Self-training Room Layout Estimation via Geometry-aware Ray-casting
Bolivar Solarte, Chin-Hsuan Wu, Jin-Cheng Jhang, Jonathan Lee, Yi-Hsuan Tsai, Min Sun
TL;DR
This work tackles unsupervised adaptation for room layout estimation by introducing a geometry-aware self-training framework that uses a ray-casting data aggregation to produce pseudo-labels from multiple noisy estimates. The method defines a multi-view consistency objective and a multi-cycle ray-casting procedure to handle occlusions, paired with a Weighted Distance Loss that emphasizes distant geometry. Empirical results on synthetic and real datasets (e.g., HM3D-MVL, MP3D-FPE, ZInD) show substantial improvements over the prior 360-MLC approach across HorizonNet and LGTNet backbones, including challenging occlusion scenarios, approaching supervised baselines in some cases. The approach offers practical impact by enabling robust room-layout learning from unlabeled panoramic data and provides a pathway toward scalable, annotation-free 3D room understanding in diverse environments.
Abstract
In this paper, we introduce a novel geometry-aware self-training framework for room layout estimation models on unseen scenes with unlabeled data.
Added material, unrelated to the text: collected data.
r²SCAN+rVV10 predicts that the reaction Si-CH3 + H2S → Si-SH + CH4 of one molecule with one Si-CH3 bond in amorphous Si$_{36}$N$_{22}$C$_{28}$H$_{54}$ (SiCN:H, [H] = 39 at.%) (at one 1.85 Å bond picked as typical, with the attacked Si bonded to 1 H, 2 N and 1 C, and the leaving C to 3 H and 1 Si at angles of 110°, 111° and 111° to the bond, in the product) (remark: the glass is a bond-switching model) has a d(Si–S) between the attacked atom and the S from the molecule of 2.13 Å.
r²SCAN+rVV10 predicts that the reaction Si-H + H2S → Si-SH + H2 of one molecule with one Si-H bond in a-SiN:H with 20 at.% H (Si$_{44}$N$_{62}$H$_{26}$ model) (at one 1.48 Å bond picked as typical, with the attacked Si bonded to 2 H and 2 N, and the leaving H to 1 Si, in the product) (remark: the glass is a bond-switching model) has a d(Si–S) between the attacked atom and the S from the molecule of 2.12 Å.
DFT (LDA) run on RhPt (R-3m) (remark: doubtful) finished: energy relative to the P4/mmm structure = 10.97 meV/atom
N12-SX run on SrGa4O7 (C2/c), uniaxially strained by +1.6% along [001], zero transverse strain finished: theoretical smallest direct gap = 4.577 eV
DFT (r2SCAN) run on Hf2Mo2C3N (Pmmm) finished: formation energy = -0.70 eV per atom
TASK run on Cu2ZnSiS2Se2 (Fmm2), at 2 GPa finished: theoretical smallest direct gap = 1.973 eV
HSEsol run on TiRh2Li (P4/mmm) (remark: without LO-TO splitting) finished: highest zone-center phonon = 502 cm⁻¹
DFT (LDA) run on Te2Se (P63mc), uniaxial strain ∥ [1-100]: +1% (remark: without LO-TO splitting) finished: highest zone-center phonon = 194 cm⁻¹
HSE06+BSE run on GeC2N4 (Pn-3m) finished: binding energy of the lowest direct exciton = 2.167 eV, energy of the lowest bright exciton = 3.997 eV, refractive index at 589 nm with excitons = 1.682
DFT (PBEsol) run on CmPd2 (Fd-3m) (remark: not the ground state) finished: bulk modulus = 137 GPa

DFT results

Formula; Symmetry; Theory; V/N [A^3/atom]
tetragonal BaSr2Ca2F10; #139; DFT (r2SCAN); 15.7
monoclinic Sc4Zr2Co2N; #12; DFT (r2SCAN); 17.8
tetragonal Zn2SeS; #115; DFT (PBEsol); 20.7
Ca7Ni12MnO32; Cm; hybrid DFT (HSE06); 10.8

DFT results

r2SCAN+U+rVV10 gives C4H6CoO6 (P21/c) an effective density of valence states at 300 K of 1.4e+21 per cm³ and a distance to the next valence band of its spin of 0.06 eV. r2SCAN+U predicts that SrLaVO4 (I4mm) has a shear modulus of 84.2 GPa, a Young's modulus of 214 GPa, a Poisson ratio of 0.27, a density of 5.98 g/cm³, a hydrostatic bulk modulus of 153 GPa and a universal anisotropy index of 0.17.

Calculated properties

1. triclinic CoPd5Si2 in #2: r²SCAN+DMFT at 600 K with a fixed double counting magnetic-ion contribution to the states at the poorer edge of the DMFT gap (0 if there is no gap or a wide band sets it) 0.00 %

Computed values

We ran r2SCAN (on a learned potential's structures, which DFT didn't relax again where its forces were small, with any size correction from that potential's own relaxations) on Cs2LiScBr6 (Fm-3m) (ion: Br, by: vacancy, directions: 1) and found that its V_Br hopping barrier E_mig for the easiest percolating pathway is 0.68 eV.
Computed values

Compound	System	Functional	Remark	Result
amorphous gallium-zinc oxide (1:2 Ga:Zn)	O atom (bonded to 1 Ga and 2 Zn; 3.66 Å from the defect) at interstitial H (charge -1; as a hydroxyl; nearest metals Zn at 2.3 Å, Zn at 2.4 Å, Ga at 2.6 Å, Ga at 2.6 Å and Ga at 2.9 Å)	DFT-r2SCAN	such values missed their lab check; a learned potential made the glass; metals trap two of the electrons, and in HSE06 such forms are almost never as stable as charge +1	¹⁷O quadrupolar coupling constant C_Q 4.81 MHz; quadrupolar asymmetry parameter η<sub>Q</sub> 0.17
pair of neutral He and Na atoms in vacuum	lowest electronic state found, head-on collision, by centre-of-mass energy	scalar-relativistic PBE0	not checked against measurements	minimum interatomic separation R<sub>min</sub> in a collision at 1000 eV 0.1461 Å; minimum interatomic separation R<sub>min</sub> in a collision at 3000 eV 0.0699 Å
the gas-phase dissociative ionization e⁻ + ZnMe(OAc) → ZnMe⁺ + OAc + 2 e⁻	-	r2SCAN-D4//ωB97X-D3(BJ)	not checked against measurements	minimum energy thermochemically required for the reaction at 0 K 11.64 eV
gas-phase reaction Ni(CO)3(PH3) → Ni(CO)2(PH3) + CO	-	a collision-limit estimate on CCSD(T)//PBE0-D3(BJ)	not checked against measurements; the program warned about an electronic state	common logarithm of an upper bound on the high-pressure-limit rate constant in s⁻¹ at 200 °C 4.2; common logarithm of an upper bound on the high-pressure-limit rate constant in s⁻¹ at 300 °C 6.7; common logarithm of an upper bound on the high-pressure-limit rate constant in s⁻¹ at 400 °C 8.4
gas-phase ion-pair formation e⁻ + Ru(CO)4(CNMe) → Ru(CO)4⁺ + CNMe⁻ (as loosely held pieces) + e⁻	CNMe: methyl isocyanide	PBE0-D3(BJ)//ωB97X-D3(BJ)	not checked against measurements	minimum energy thermochemically required for the reaction at 0 K 9.50 eV
hydrolytic cleavage of the Si–Cl bond in SiCl(OH)<sub>2</sub>-Cl in liquid water	3 further explicit waters, in pure water, associative path	ωB97M-V/C-PCM//B3LYP-D4	this method missed its lab check; a structure keeps a stray imaginary mode	free energy of the second transition state (Si–Cl bond breaking and hydrogen transfer) with respect to the isolated reactants at 25 °C 19.2 kJ/mol
wurtzite AlN co-doped with Ca (8.33% of cation sites) and Ta (4.17% of cation sites)	stress-free, one quasi-random Al42Ca4Ta2N48 cell	r2SCAN+rVV10	-	effective coordination of N atoms 3.8; average bond distance of N to its bonded neighbors 1.906 Å
amorphous In-Zn oxide (In:Zn = 1:3)	19 O atoms (those within 4 Å of the defect) at an O vacancy holding one H (charge -1; as H on metal; the missing O was bonded to 1 In and 3 Zn; nearest metals Zn at 1.5 Å, Zn at 2.0 Å, Zn at 2.1 Å, In at 2.1 Å and In at 3.5 Å)	DFT-r2SCAN	not checked against measurements; a learned potential made the glass; it may ionize in a larger cell; metals trap two of the electrons, and in HSE06 such forms are almost never as stable as charge +1; without the cell's charged background, about 0.2 eV higher per unit of positive charge	average defect-induced change in the initial-state O 1s binding energy of the same atoms -0.07 eV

Within HSE06, the V$_{O}$-V$_{O}$ associate in corundum (aluminum oxide) (charge -1, spin 1/2, about Ci symmetry, nucleus: Al with 5 O at 1.88 to 2.01 Å, 2.82 Å from the atom with the most spin, mean of 2 alike) (remark: the isotropic part lacks core polarization) is found to have a ²⁷Al principal hyperfine constant A$_{ii}$ (smallest in magnitude) of 433 MHz, a ²⁷Al principal hyperfine constant A$_{ii}$ (middle in magnitude) of 433 MHz and a largest-magnitude principal component of A(²⁷Al) of 476 MHz.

Calculated properties

formula & symmetry & case & functional & result \\
\hline
BCl3 & P63/m & at 8 GPa & r²SCAN+D3(BJ) & isotropic shear modulus μ (Hill approximation) 24.43 GPa; VRH Young's modulus 63.16 GPa; C11 102.8 GPa; C12 30.75 GPa; C13 28.51 GPa \\
trigonal Fr-K-Na-Bi compound FrKNaBi & P-3m1 & cell parameters taken from FrKNaSb & r2SCAN & isotropic shear modulus μ (Hill approximation) 7.97 GPa; VRH Young's modulus 19.88 GPa; C11 29.51 GPa; C12 9.60 GPa; C13 8.43 GPa \\
orthorhombic AlIn₅P₄Sb₂ & Pmm2 & - & PET-OMat-S (machine-learned potential) & isotropic shear modulus μ (Hill approximation) 27.54 GPa; VRH Young's modulus 70.10 GPa; ν_H 0.273; Vickers hardness (empirical model) 4.158 GPa; polycrystalline longitudinal sound velocity 4.327 km s⁻¹; polycrystalline transverse sound velocity 2.418 km s⁻¹ \\
trigonal Cu-Co-Au-In compound CuCo₃Au₃In₃ & P3m1 & - & PET-OMat-S (machine-learned potential) & isotropic shear modulus μ (Hill approximation) 18.32 GPa; VRH Young's modulus 51.77 GPa; C11 135.1 GPa; C12 110.3 GPa; C13 57.55 GPa; C33 173.7 GPa \\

GFN1-xTB (tight binding) gives Co3 Pd1 Si4 [R3] a cell volume per atom of 12.3 A^3/atom.
optB88-vdW predicts that Mg1 O2 Zn1 [Cm] has a cell volume per atom of 12.3 A^3/atom.
r2SCAN predicts that rock-salt hafnium(III) nitride [Fm-3m] has a cell volume per atom of 11.6 A^3/atom. In the lab, it shows a volume of 11.53 Å³/atom (diffraction).
PBE gives TiAl (titanium monoaluminide) [Amm2] a cell volume per atom of 16.4 A^3/atom.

compound	symmetry	case	method	remark	result	experiment
NbBaP2O8	C2/m	neutral O interstitial (O_i), 36-atom supercell	HISS	-	density of states within about 0.4 eV of the Fermi energy 0.108 states/eV per atom	-
Fe2PdNi	I4/mmm	(100) surface, 5.4 Å film	rMS-RPBEl	doubtful: it includes the strain energy of another functional's geometry	E_surf 2.16 J/m^2	-
Hf2Zr2NbN5	Imm2	(010) surface, 4.5 Å film	PBEsol	-	mean nearest-neighbour (NN) spacing 2.178 Å; vertical distance between the film's topmost and bottommost nuclei 2.740 Å; smallest interatomic separation 2.116 Å	-
GaCu2Y2(100)	Immm	8.2-Å-thick slab	LDA	-	density of states within about 0.2 eV of the Fermi energy 0.918 states/eV per atom	-
InZnLa2(110)	P4/mmm	13.3-Å-thick slab	r2SCAN	-	E_surf 0.86 J/m^2	-
RuRh3	Pm-3m	(311) surface, 9.1 Å film	mBEEF	-	theoretical E_g 0.00 eV	-
SnGa2Mn2	P-3m1	-	PBEsol	-	density of states within about 0.2 eV of the Fermi energy 0.547 states/eV per atom; spin polarisation of the electronic states near the Fermi level 2.86 %; largest local magnetic moment (spin contribution) 2.196 μ_B	-
NaMgIrH6	F-43m	neutral H vacancy, 36-atom cell	DD-r2SCANH	-	theoretical energy gap between occupied and unoccupied states 2.034 eV; net spin magnetisation per cell 1 μ_B; largest local magnetic moment (spin contribution) 0.363 μ_B	-
NiBa2O4(001)	I4/mmm	12.9-Å-thick slab	PBEsol+DMFT	-	maximum long-time d-shell magnetic moment in the paramagnetic phase 0.188 μ_B; largest instantaneous d-shell magnetic moment 1.239 μ_B; quasiparticle mass enhancement 1.219	-
In2Si2O7	C2/m	-	r2SCAN	-	a 6.657 Å; b 8.645 Å; cell parameter along the c axis 4.716 Å	a = 6.626, b = 8.604, c = 4.707 Å (single crystal, 300 K, single-crystal X-ray diffraction, on the paper's own axes)
ordered PbS0.25Se0.75	P21/m	-	TASK	doubtful	m_e* 0.19 m0	-
Sc2O(11-20)	P-3m1	8.0-Å-thick slab	vdW-DF3-opt1	-	workfunction 3.31 eV	-
Bi2SrO6(11-20)	P-31m	5.6-Å-thick slab	HSE06@PBE	-	theoretical min. direct gap 2.468 eV	-
PdTaTiHf(110)	P4mm	4.6-Å-thick slab	r2SCAN	-	E_surf 1.99 J/m^2	-
PdCrP	-	(10-10) surface slab, thickness ~11 Å, W replacing the outermost Cr atoms	PBEsol	-	density of states within about 0.2 eV of the Fermi energy 0.599 states/eV per atom; spin polarisation of the electronic states near the Fermi level 20.74 %; largest local magnetic moment (spin contribution) 2.853 μ_B	-
SnGe	P63mc	(10-10) surface, 7.5 Å film, hydrogen-capped	r2SCAN	-	surface energy referenced to the bulk and molecular H2 0.373 J/m^2	-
Q: What does r2SCAN on r2SCAN+rVV10 geometries give for a C atom (bonded to 3 H and C) of intact adsorbed BuNH2 on dehydrated a-SiO₂ (strained, exposed Si sites, 1.4 free OH nm⁻²) (adsorbed at a surface density of 0.69 × 10¹⁴ per cm²) (remark: one small patch, and a learned potential made the glass; the surface is metastable, as it has a lower form)?
A: The Bader charge of C (ground state) is 0.01 e, the Bader charge of C (with the core hole, counting its charge) is -1.11 e and the adsorbate's gain of Bader electrons with the core hole (which overstates the charge transfer) is 0.05.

First-principles data

## ordered Zn0.5Cd0.5S0.5Se0.5 in Cm, No. 8
r2SCAN results
remark: without LO-TO splitting
highest Γ-point phonon frequency: 297 cm^-1

## ordered ZnS0.5Te0.5 in R3m, No. 160
PET-MAD-S 1.6 (machine-learned potential) results
remark: without LO-TO splitting
highest Γ-point phonon frequency: 324 cm^-1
compound	symmetry	system	theory	remark	result
Mg2Si2P3As	C2	-	r2SCAN+D4	-	mean high-frequency relative permittivity 7.957; isotropically averaged refractive index n(λ → ∞) 2.821
Cd4AsSe2I	I-42m	(100) surface, 12.4 Å film	hybrid DFT (HSE06)	-	calculated Eg 1.8 eV
ScSbSe2Te	Cm	sheet, 2 layers	rVV10	doubtful	EA 4.0 eV
Ga2PBi	I-42d	neutral Bi vacancy, 32-atom cell, from the pure elements	hybrid DFT (HSE06)	doubtful: it includes the strain energy of another functional's geometry	defect formation energy 2.7 eV
CoPtNiAl	R3m	(11-20) slab, 4.0 Å film	DFT (r2SCAN)	-	work function Φ 4.6 eV
Sr2Pd4GeAs3	P-4m2	V(As)^0 (4-fold site), 30-atom cell	r2SCAN+SOC	-	DOS within ~0.4 eV of EF 0.512 states/eV per atom
Nb3MoRu2	P4/mmm	Nb(Ru)^0, 24-atom cell, from the pure elements	DFT (PBEsol)	-	defect formation energy -0.3 eV
SnSi3C	Imm2	-	DFT (PBEsol)	-	S-wave velocity of the polycrystalline material 3.702 km s⁻¹; Debye temperature ΘD from the average sound velocity 467.1 K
Calculated properties

We ran r2SCAN on LiMg2InSb4 [Pc] and found that its bulk modulus is 36 GPa.
When K3In13As10 [R3m] is calculated with r²SCAN+rVV10, the bulk modulus is 46 GPa.
We ran r2SCAN on potassium magnesium phosphate [P21] and found that its bulk modulus is 42 GPa.
We ran r²SCAN+rVV10 on Nb3TeBr3Cl4 [P3m1] and found that its bulk modulus is 26 GPa.
We ran r2SCAN on Sc4SiBiTe2 [R-3m] and found that its bulk modulus is 67 GPa.
When Au3Ge2Si3P6 [I-43m] is calculated with r2SCAN, the bulk modulus is 93 GPa.
We ran r2SCAN on MnCo4 [R-3m] and found that its bulk modulus is 184 GPa.
We ran r²SCAN+U on RbCuO [Cmcm] and found that its bulk modulus is 27 GPa.
When Ge4MoO11 [P-1] is calculated with r2SCAN, the bulk modulus is 197 GPa.
We ran r2SCAN on Li2Cu9NiGa4S16 [I-42m] and found that its bulk modulus is 76 GPa.
We ran r²SCAN+D4 on Hf4N3F2 [P-3m1] and found that its bulk modulus is 90 GPa.
When ScTa3O6 [R-3] is calculated with r2SCAN, the bulk modulus is 159 GPa.
We ran r2SCAN on ZnSeS2 [Ama2] and found that its bulk modulus is 41 GPa.
We ran r²SCAN+rVV10 on Cs2(NO3)Cl [Pnma] and found that its bulk modulus is 19 GPa.
We ran r2SCAN on Ca2Al3Si5 [Pm] and found that its bulk modulus is 65 GPa.
When NaAlSbAs3 [Pnma] is calculated with r²SCAN+rVV10, the bulk modulus is 34 GPa.
When Li5Sc4NbRh4HgSn5 [I-4] is calculated with r2SCAN, the bulk modulus is 108 GPa.
We ran r²SCAN+rVV10 on MgCd2Sb2 [I41/acd] and found that its bulk modulus is 40 GPa.
We ran r2SCAN on platinum digermanide [Pnnm] and found that its bulk modulus is 126 GPa.
When Zn3AsP [Pmm2] is calculated with r²SCAN+rVV10, the bulk modulus is 75 GPa.
When LaWB4 [Pbam] is calculated with r2SCAN, the bulk modulus is 200 GPa.
We ran PBEsol on rock-salt thorium monoselenide and found that its bulk modulus is 114 GPa. As measured, it has a bulk modulus of 125 GPa (high-pressure X-ray diffraction).
We ran r²SCAN+U on LiLuMo3O8 [P63mc] and found that its bulk modulus is 158 GPa.
When Co4Cr2O9 [P-3c1] is calculated with r2SCAN, the bulk modulus is 261 GPa.
We ran r2SCAN on BaZn3GeN4 [Cm] and found that its bulk modulus is 124 GPa.
We ran r2SCAN on BaPd5 [P6/mmm] and found that its bulk modulus is 112 GPa.
When scandium trialuminide [R-3m] is calculated with r2SCAN, the bulk modulus is 93 GPa. Experiment gives ScAl3 (L12 ordered cubic, Pm-3m) a bulk modulus of 91.5 GPa (298 K).
We ran r2SCAN on Mg2AlNbO6 [R3] and found that its bulk modulus is 194 GPa.
When Cu2Au2SiSe4 [I222] is calculated with r²SCAN+D4, the bulk modulus is 31 GPa.
We ran r2SCAN on Mg4V6N12Te [I-43m] and found that its bulk modulus is 101 GPa.
When VO2F [Cc] is calculated with r²SCAN+U, the bulk modulus is 30 GPa.
When La2O2(O2) [C2/m] is calculated with r2SCAN, the bulk modulus is 128 GPa.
DFT results

[HSE06 + Boltzmann transport with a constant mean free path] ZrPtGe (space group Pnma), r2SCAN structure, axes b < a < c (remark: not checked against measurements; its Fermi surface is small, so slight doping could change this greatly): three-axis-averaged transverse orbital Δρ/ρ(0) at Bℓ = 100 T nm (ℓ the mean free path) = 5.8 %, three-axis-averaged transverse orbital Δρ/ρ(0) at Bℓ = 1000 T nm (ℓ the mean free path) = 200 %, orbital contribution to the longitudinal magnetoresistance at Bλ = 100 T nm, averaged over x, y and z = 1.1 %, orbital contribution to the longitudinal magnetoresistance at Bλ = 1000 T nm, averaged over x, y and z = 17 %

Our approach utilizes a ray-casting formulation to aggregate multiple estimates from different viewing positions, enabling the computation of reliable pseudo-labels for self-training. In particular, our ray-casting approach enforces multi-view consistency along all ray directions and prioritizes spatial proximity to the camera view for geometry reasoning. As a result, our geometry-aware pseudo-labels effectively handle complex room geometries and occluded walls without relying on assumptions such as Manhattan World or planar room walls. Evaluation on publicly available datasets, including synthetic and real-world scenarios, demonstrates significant improvements in current state-of-the-art layout models without using any human annotation.